> What to work on
According to the text on persecution in the Christian life, who slipped the narrator an encouraging note in class?

> Study text

=======

I remember when it first happened to me. I was in high school. Although I received Christ at 7, as middle school came, I started looking more like the world. I was a class clown, who loved the girls, sports, and being popular and cool. I knew in my heart that I was a huge hypocrite. Occasionally, I’d try to clean up, but these efforts were short-lived. This pattern continued until my parents divorced. After the initial emotional turmoil settled, I had a clear choice to make: continue in hypocrisy and sin, play both parents to benefit my own interests, or run to God. By God's grace, I ran to God. I determined to stop being a faker. Don’t get me wrong, I didn’t suddenly become bold with my faith. I simply started genuinely seeking God, reading his Word, and just tried to do what was right. That was a huge challenge for me. I stopped cussing and telling dirty jokes. I changed friend groups. I was messing around with a girl who I liked for all the wrong reasons, and I stopped. I quit going to the parties. That girl and my old friends began to make fun of me. It hurt. I was used to being the one making fun of others. It seriously hurt. I often wanted to take matters back into my own hands and fight someone. Thankfully my father reminded me what Jesus said about persecution. He was proud of me, smiled, and said my persecution was a badge of honor. Another particularly memorable thing was when my English teacher—who had seen a change in my life and knew I was being jeered by my old friends—slipped me an encouraging note in class. That was a huge tipping point in my life. 

Have you had a moment like that? Have your eyes been opened to the fact that persecution is the norm for the Christian life? The converse is also true: if you’re NOT experiencing it, something’s probably wrong. 

The great John Wesley was quite familiar with persecution. While riding between frontier towns on his horse, John Wesley reportedly became concerned when it occurred to him that he had not experienced persecution for three whole...days (did you expect to read years? Or weeks?). This caused him to question whether he was outside of God's will. He got off his horse and began to pray when a man saw the preacher praying outside his town and threw a rock at him (some versions of the story say it was a brick) which barely missed. Wesley looked up and thanked God!

Point is, persecution is the norm, it is the hard, narrow path that follows in the steps of Jesus and leads to heaven. 

There are ditches on either side of this path... 

On one side is the ditch of compromise- This occurs most when you are living to please people, or to not make waves, or to acquiesce and conform to the world. People will love you! These self-proclaimed "Christians" never make people uncomfortable with their lifestyle. In this case, the ditch is easier than the path!

If you're in this ditch, please remember Romans 12:1-2 

1Therefore, I urge you, brothers and sisters, in view of God’s mercy, to offer your bodies as a living sacrifice, holy and pleasing to God—this is your true and proper worship. 2Do not conform to the pattern of this world, but be transformed by the renewing of your mind.

=======

> Source material
charge's structure is then given the other charge and relaxed. Each method relaxed both states at those spins, and followed each along the line through the minima, with closed shells kept unpolarised. Lower electronic states were searched for at both minima's structures, and not at the other points. The points take a looser SCF tolerance than the default, which moved a test's energy by under 0.2 meV. Where the carrier leaves its orbital on the defect, the difference of the two curves is extended as a straight line. Levels have Kumagai and Oba's correction (Phys. Rev. B 89, 195205), and count from that method's own band edges. The ions beyond the cell are added, as a second vibration that a point charge displaces, to the relaxation energies, Huang–Rhys factors, light, barriers and cross-sections. Cross-sections follow Alkauskas, Yan and Van de Walle (Phys. Rev. B 90, 075202), on each method's anharmonic curves. All take HSE06's electron–phonon coupling with the bands within 26 meV of the edge, uncorrected for the cell's charge, and a point charge's Sommerfeld factor at HSE06's harmonic mean mass. That analysis is by our own code. There is no spin–orbit coupling, dispersion term, vibrational entropy or narrowing of the gap by vibrations.", "lab_check": {"result": "This kind missed most of the marks that were set before it was compared with measurements. Only its levels passed. The figures are HSE06's, mostly for Si, Ge and GaN, and no gate oxide or silicon nitride was checked.", "levels": "Passed in HSE06 and DD-r²SCAN, and missed in the other two. 55 of 57 were found, and missed by 0.13 eV on average (10% of the gap), and by up to 0.67. DD-r²SCAN's missed by 0.13, HISS's by 0.18 and r²SCAN's by 0.28. Differences within a host missed by 0.14 eV, which is 90% of their mean size, though those over 0.2 eV had the right sign in 93% of pairs. The only three in oxides (Ga₂O₃ and ZnO) were all about 0.4 eV too shallow (34 to 71% of their depth). HSE06's gaps of GaN and AlN are 8% too narrow, and the other hybrids' 5 to 16% too wide. Oxides' gaps may be further off.", "relaxation_energies": "Missed. 20 were too large by 0.17 eV on average (53% of the measured mean), as an offset and not a factor, and the other hybrids' were larger still. In GaN about 0.07 eV of that comes from how the measured ones are defined. Changes within a host were good to 28%, and those over 0.1 eV had the right sign in 96% of pairs. Ten phonon energies were 37% too low, largely as they leave out the ions beyond the cell.", "light": "Missed. All 16 energies were too low, by 0.45 eV on average (17%; DD-r²SCAN's missed by 12% and HISS's by 11%) and by up to 1.3 in ZnO, though changes over 0.2 eV within a host all had the right sign. Ten widths in GaN were within 11% on average, but their order was unreliable.", "cross_sections": "Missed badly. 30 of 44 got a value. The 16 that release under three times their relaxation energy were off by a median factor of 10, and by up to 10⁵. The other 14 were off by a median factor of about 6,000, and by up to 10¹⁰ or more, nearly all too low, as were all 7 at attractive centres.", "barriers": "Missed. The cross-sections' own had a value for only 11, which missed by 0.02 eV on average, or as much as their size. Of the 16 classical barriers on the curves, 8 were under 0.1 eV, and the rest were 0.12 to 2.3 eV. So a high barrier or a small cross-section here doesn't show that the real capture is slow."}, "known_error": "A random sample, of 69 levels of 25 defects, was repeated in HSE06 in a cell about twice as large, at one k-point. In gaps over 2 eV the levels moved by 0.3% of the gap on average, the relaxation energies by 1.5% of their mean and the barriers by 5% of theirs. In narrower gaps those were 1.3%, 7% and 27%, the last mostly in a few cases. Cross-sections typically moved under twofold, but at worst by over 10⁵ (in Ge). Searching 26 crossings in all coordinates changed their barriers by about 20% of their mean, and lowered 5 by over 0.1 eV. In a small cell, VASP's HSE06 repeated 172 sums of the two relaxation energies to 0.3% of their mean in the wider gaps, and to 0.5% in the narrower. In one more it ended in another electronic state, and was 55% higher. Searching 47 defects again, with three times the random moves, found a state that was over 0.1 eV lower at 5 of their 154 stable charges (3%), all in oxides.", "definitions": "Q is the mass-weighted distance along the straight line from the higher charge's minimum (x = 0) to the lower's (x = 1). A charge's relaxation energy is its energy at the other's structure above its own minimum. Its phonon energy is from the cell's curvature along Q about that minimum, and its Huang–Rhys factor counts the phonons in its relaxation. A barrier on the curves is the least classical energy at which the two states meet, with the carrier at its band's edge. Tunnelling or a crossing off the line can make a real activation energy far lower, and a repulsive centre's field adds to it. Marcus's is (released − λ)²/4λ, for the mean relaxation energy λ, where the two are within twofold. A capture is inverted if it releases more than the final charge's relaxation energy. Light's energies are vertical ones, between the level and that band's edge. They're given where they lie in the gap and both charges keep the carrier on the defect, and don't show that it glows. A width is at half height, for a Gaussian. A cross-section is for direct capture by many phonons alone, into one final structure, and is the coefficient over √(3kT/m), with the density-of-states mass. It leaves out capture through excited or hydrogen-like states, other vibrations, Auger capture and light, so a real one can be far larger. The carrier is taken to be in its band, though many oxides trap holes by themselves. A host's atom between the sites, with an empty site beside it, has sometimes just swung aside by about 1 Å, with its bonds whole. A small v is a vacancy.", "notes_with_values_in_HSE06_unless_they_name_another_method": ["Some of these results are doubtful; see the notes after them."], "band_gap_eV": {"HSE06": 8.11, "DD-r²SCAN": 10.15, "HISS": 9.45, "r²SCAN": 7.15}, "level_above_valence_band_eV": {"HSE06": 4.88, "DD-r²SCAN": 5.89, "HISS": 5.54, "r²SCAN": 4.03}, "distance_between_the_minima_u½Å": {"HSE06": 2.32, "DD-r²SCAN": 2.07, "HISS": 2.14, "r²SCAN": 2.34}, "longest_move_of_an_atom_Å": {"HSE06": 0.31, "DD-r²SCAN": 0.25, "HISS": 0.26, "r²SCAN": 0.32}, "part_of_each_relaxation_energy_from_ions_beyond_the_cell_eV": 0.39, "states": [{"charge": 0, "net_spin_μB": 0, "structure_in_HSE06": "One C lies 0.44 Å from a 4-fold site of O, with 1 O at 1.29 Å and 2 Al at 1.91 to 1.97 Å. Of the host's other atoms, these have drawn apart: Al–O from 1.86 to 2.45 Å and O–Al from 1.97 to 2.67 Å.", "relaxation_energy_eV": {"HSE06": 1.77, "DD-r²SCAN": 1.83, "HISS": 1.86, "r²SCAN": 1.7}, "phonon_energy_meV": {"HSE06": 47, "DD-r²SCAN": 53, "HISS": 52, "r²SCAN": 47}, "Huang_Rhys_factor": {"HSE06": 33.0, "DD-r²SCAN": 31.0, "HISS": 32.0, "r²SCAN": 32.0}}, {"charge": -1, "net_spin_μB": 1, "structure_in_HSE06": "One O lies between the sites, with 1 C at 1.37 Å, 1 Al at 1.72 Å and 1 O at 2.25 Å. One C lies on a 4-fold site of O, with 1 O at 1.37 Å and 4 Al at 1.88 to 2.24 Å. Those two atoms are 1.37 Å apart.", "relaxation_energy_eV": {"HSE06": 1.74, "DD-r²SCAN": 1.81, "HISS": 1.82, "r²SCAN": 1.68}, "phonon_energy_meV": {"HSE06": 48, "DD-r²SCAN": 55, "HISS": 55, "r²SCAN": 46}, "Huang_Rhys_factor": {"HSE06": 31.0, "DD-r²SCAN": 29.0, "HISS": 30.0, "r²SCAN": 32.0}}], "electron_capture": {"reaction": "C_i(0) + e⁻ → C_i(-1)", "centre": "neutral", "energy_released_eV": {"HSE06": 3.23, "DD-r²SCAN": 4.26, "HISS": 3.9, "r²SCAN": 3.12}, "barrier_on_the_curves_eV": {"HSE06": 0.44, "DD-r²SCAN": 1.14, "HISS": 0.84, "r²SCAN": 0.4}, "Marcus's_barrier_eV": {"HSE06": 0.31, "DD-r²SCAN": 0.82, "HISS": 0.58, "r²SCAN": 0.3}, "emitted_light_eV": {"HSE06": 1.49, "DD-r²SCAN": 2.45, "HISS": 2.08, "r²SCAN": 1.44}, "its_width_at_0_K_eV": {"HSE06": 0.72, "DD-r²SCAN": 0.77, "HISS": 0.76, "r²SCAN": 0.72}, "absorbed_light_that_frees_the_carrier_eV": {"HSE06": 5.01, "DD-r²SCAN": 6.09, "HISS": 5.76, "r²SCAN": 4.82}, "doubts_on_the_cross_section": "With the coupling at C_i(0) instead, HSE06 gives 1.3e-19 cm².", "direct_multiphonon_cross_section_at_300_K_cm²": 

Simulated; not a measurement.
{"material": "Cr in Ag at 500 K", "family": "solutes at the grain boundaries of a chip's metals", "design": {"metal": "Ag", "solute": "Cr", "kelvin": 500}, "subject": "A solute's segregation to high-angle grain boundaries of a metal", "method": "The DFT code: r²SCAN with PAW at 420 eV and Gaussian smearing of 0.2 eV, extrapolated to none, with spin where the host is Ni, and a starting spin on solutes that may keep one. One solute lies in a cube of 108 atoms, or at one of three high-angle boundaries in a periodic bicrystal of 88 to 100. The learned potential PET-OMat (or PET-MAD, for O and F in Ni) picks up to four sites at each, and DFT relaxes them. The boundaries' widths, the harmonic vibrations and the thermal expansion come from such a potential. White and Coghlan's isotherm combines the sites. Each energy is corrected, from DFT's stress, for the strain that the cell would release if the grain could swell or the boundary widen. The boundary's stiffness is the potential's.", "check_against_measurements": {"summary": "Fourteen pairs, eleven in Cu or Ni and one each in Al, Pt and Nb, were compared with tracer diffusion, Auger spectra, microanalysis and boundary energies (among them Divinski and co-workers' on Ag, Bi, Ge and Ni in Cu), whose methods can differ by 0.3 eV, and by 0.9 for Fe in Cu. The change between two solutes, which was tested only in Cu and Ni, was 0.28 eV off, against 0.46 for predicting no change (in Cu alone, 0.27 against 0.34), with 17 of 18 large changes in the right direction, and our values were on average 0.2 eV too strong, and up to 0.5, or 0.7 for Co in Nb, a metal that isn't offered because one of our boundaries in it is unsound. The measured values were about 0.6 of ours, so the error grows with the strength, and none stronger than −1.1 eV was checked outside Fe. In Fe, which isn't offered, ten pairs did worse than predicting no change (0.55 against 0.35). Six more pairs, whose measurements are probably only bounds, came out 0.2 to 0.7 eV stronger than those, and nothing checks a solute in Ag, the deepest site or the added volume. The clean boundaries' energies, which the reports print, failed a check against hot metals (0.92 J/m² in Cu, against 0.63).", "properties": {"free energy of segregation to the boundaries": {"bar": "missed, with an error in a change of 0.28 eV on the fourteen pairs that we picked after seeing the measurements and before calculating, which is just at the bar and beats the 0.46 of predicting no change, and of 0.47 eV, with 12 of 18 large changes in the right direction, under the rules as first written, where predicting no change gives 0.39", "least_change_taken_as_resolved": "0.55 eV"}}, "failed": {"a clean boundary's energy": "an error in a change of 0.60 in the logarithm, against a bar of 0.30 and 0.50 for predicting no change"}}, "limits": "Three ordered boundaries stand for a polycrystal's. The sites fill independently, so solutes neither attract nor repel one another, beyond their own images 7 to 10 Å away. Whether the solute would dissolve or precipitate isn't tested. A site is set aside if the boundary rebuilds around it and stays so without the solute. In the small cell one grain can slide about 1 Å towards a solute. Such sites are kept, and their number is rough. A solute with no preference comes out near −0.05 eV, since the sites that are counted can make several monolayers. A solute with spin starts from one state in each cell, and no lower one is sought. In test cells of non-magnetic metals, of which only Cu's had a grain boundary, other starts lowered none by more than 0.13 eV, except Co in Au (0.7 eV).", "values": [{"property": "volume that one dissolved atom adds", "value": -0.605, "unit": "Å³"}, {"property": "free energy of segregation to the boundaries", "value": -0.019, "unit": "eV"}, {"property": "segregation energy at the deepest site that was calculated", "value": -0.01, "unit": "eV"}], "free_energy_of_segregation_eV_by_kelvin": {"400": -0.012, "500": -0.019, "600": -0.026, "700": 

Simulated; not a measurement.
{"formula": "Li2HfF6", "space_group": "P-31m", "property": "point defect", "of": {"defect": "Mg on Li's site"}, "method": {"name": "HSE06 supercell at one k-point, with the atoms held where r²SCAN left them after a search in PBEsol, and corrected for its size", "program": "VASP 6.6.1, with our DFT code for the band gap and the permittivities, and pydefect 0.10.1 for the correction"}, "notes": ["Charges from +1 to −1 were calculated, in a supercell of 72 atoms whose images lie 9.9 Å apart. There, at one mean-value k-point, away from Γ, VASP relaxed ten defect structures with PBEsol, and then, with r²SCAN, the best at each charge that the defect held. A relaxation stops, often at its first step in the second functional, once it is predicted to gain under 4 meV more in the first or 8 meV in the second, and that gain is counted. One that runs out of steps may have up to 50 meV left. The size correction (after Kumagai and Oba) uses a static permittivity of 7.9 to 9.8 by axis.", "Only the nearest neighbours are listed, so longer bonds may be left out.", "The remaining notes are on the crystal's structure and ground state.", "The gap of a halide in r²SCAN is typically 25 to 35% too narrow, by our tests."], "caution": "Some of these results are doubtful; see the notes after them.", "structure": {"cell": {"a": 4.942, "c": 4.62}, "sites": [["Li", "2c", "1/3", "2/3", 0], ["Hf", "1b", 0, 0, 0.5], ["F", "6k", 0.3293, 0, 0.2442]], "relaxed_in": "r²SCAN", "starting_structure": "a measured one from the Crystallography Open Database"}, "values": {"host_band_gap_eV": 9.9, "stable_charges": [1, 0], "further_charges_may_be_stable": true, "transition_levels": [{"charges": "+1/0", "above_valence_band_eV": 9.29, "below_conduction_band_eV": 0.61}]}, "ground_state": {"method": "r²SCAN", "program": "our DFT code", "energy_above_hull_meV_per_atom": 0, "magnetic_order": "none"}, "notes_on_the_results": {"notes": ["VASP then ran HSE06 on two of the defect's structures and on the perfect cell, with the atoms held. Those are the states that were stable in r²SCAN or might become so, and the hybrid hasn't tested any other charge. The valence-band top is the perfect cell's highest level, moved by r²SCAN's step from its k-point to the true top, and the gap of 9.9 eV is HSE06's by our DFT code. These values leave out spin–orbit coupling, which narrows the ground state's gap by 0.08 eV.", "As the Fermi level rises through the gap, the defect's charge goes from +1 to 0. (+1/0) lies 9.29 eV above the valence-band top and 0.61 eV below the conduction-band bottom. No negative state was found to be stable in the gap (but no starting structure put a second electron into the first one's distortion).", "Counting from the valence-band top, the study from r²SCAN's energies, in the same gap, has (+1/0) at 7.85 eV. That study's energy at a charge of 0 isn't plain r²SCAN's, whose self-interaction tends to spread a carrier. The trapped electron's energy is taken from its orbital, as calculated in the same structure without that carrier.", "At a charge of +1, it has 6 F at 1.98 Å, where Li had 6 F at 2.00 Å. At a charge of 0, with one unpaired electron and 91% of the atoms' spin on one Hf, it has 6 F at 1.90 to 1.99 Å, where Li had 6 F at 2.00 Å.", "With self-interaction taken out, the study in r²SCAN traps an electron 2.06 eV from the conduction-band bottom, at a charge of 0. Methods can differ by half an eV or more on such a carrier, even on one structure.", "At a charge of −1 the extra electrons spread widely from each of the search's usual starting structures that settled in PBEsol, whose conduction band lies too low. So three distorted starting structures were relaxed again at a k-point where that band lies 0.07 eV higher. None gave a settled structure with those electrons localised in the gap. A DX centre isn't ruled out.", "HSE06 often makes so wide a gap too narrow, by a few tenths of an eV or, in the widest, by over 2 eV, so levels may lie further from one edge or both than is given, and one just inside the true gap may be missed.", "The remaining notes are on the crystal's structure and ground state.", "Learned potentials relaxed some other structures of this formula and put them higher, and DFT didn't calculate them, so one may still be lower."], "on_the_method": {"known_error": "Twenty donors' levels were 0.13 eV from measured ones on average, but the eight deeper than 0.1 eV were 0.3 off and the worst 1.2."}}, "run_times": {"this_property": ["Our DFT code, r²SCAN single point (9 atoms, 5×5×5 k-mesh): 7 s on 4 vCPUs (Intel Xeon).", "Our DFT code, HSE06 single point with band energies (9 atoms, 4×4×4 k-mesh, bands at 2 k-points): 8 s on 16 vCPUs (AMD EPYC).", "Our DFT code, r²SCAN single point with band energies (9 atoms, 252 k-points, bands at 4 k-points): 10 s on 4 vCPUs (Intel Xeon).", "Our DFT code, r²SCAN DFPT Γ-point phonons, permittivity and Born charges with their ground state (9 atoms, 5×5×5 k-mesh, further k-points of its own for the field's response): 13 s on 16 vCPUs (Intel Xeon).", "pydefect, finite-size charge corrections, 16 runs: 2 to 3 s each on 4 vCPUs, summing to 38 s.", "Its runs, timed or not, include those on the perfect crystal, and the semilocal search for the defect's structures."]}}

=======

> Exercise result
The narrator's English teacher.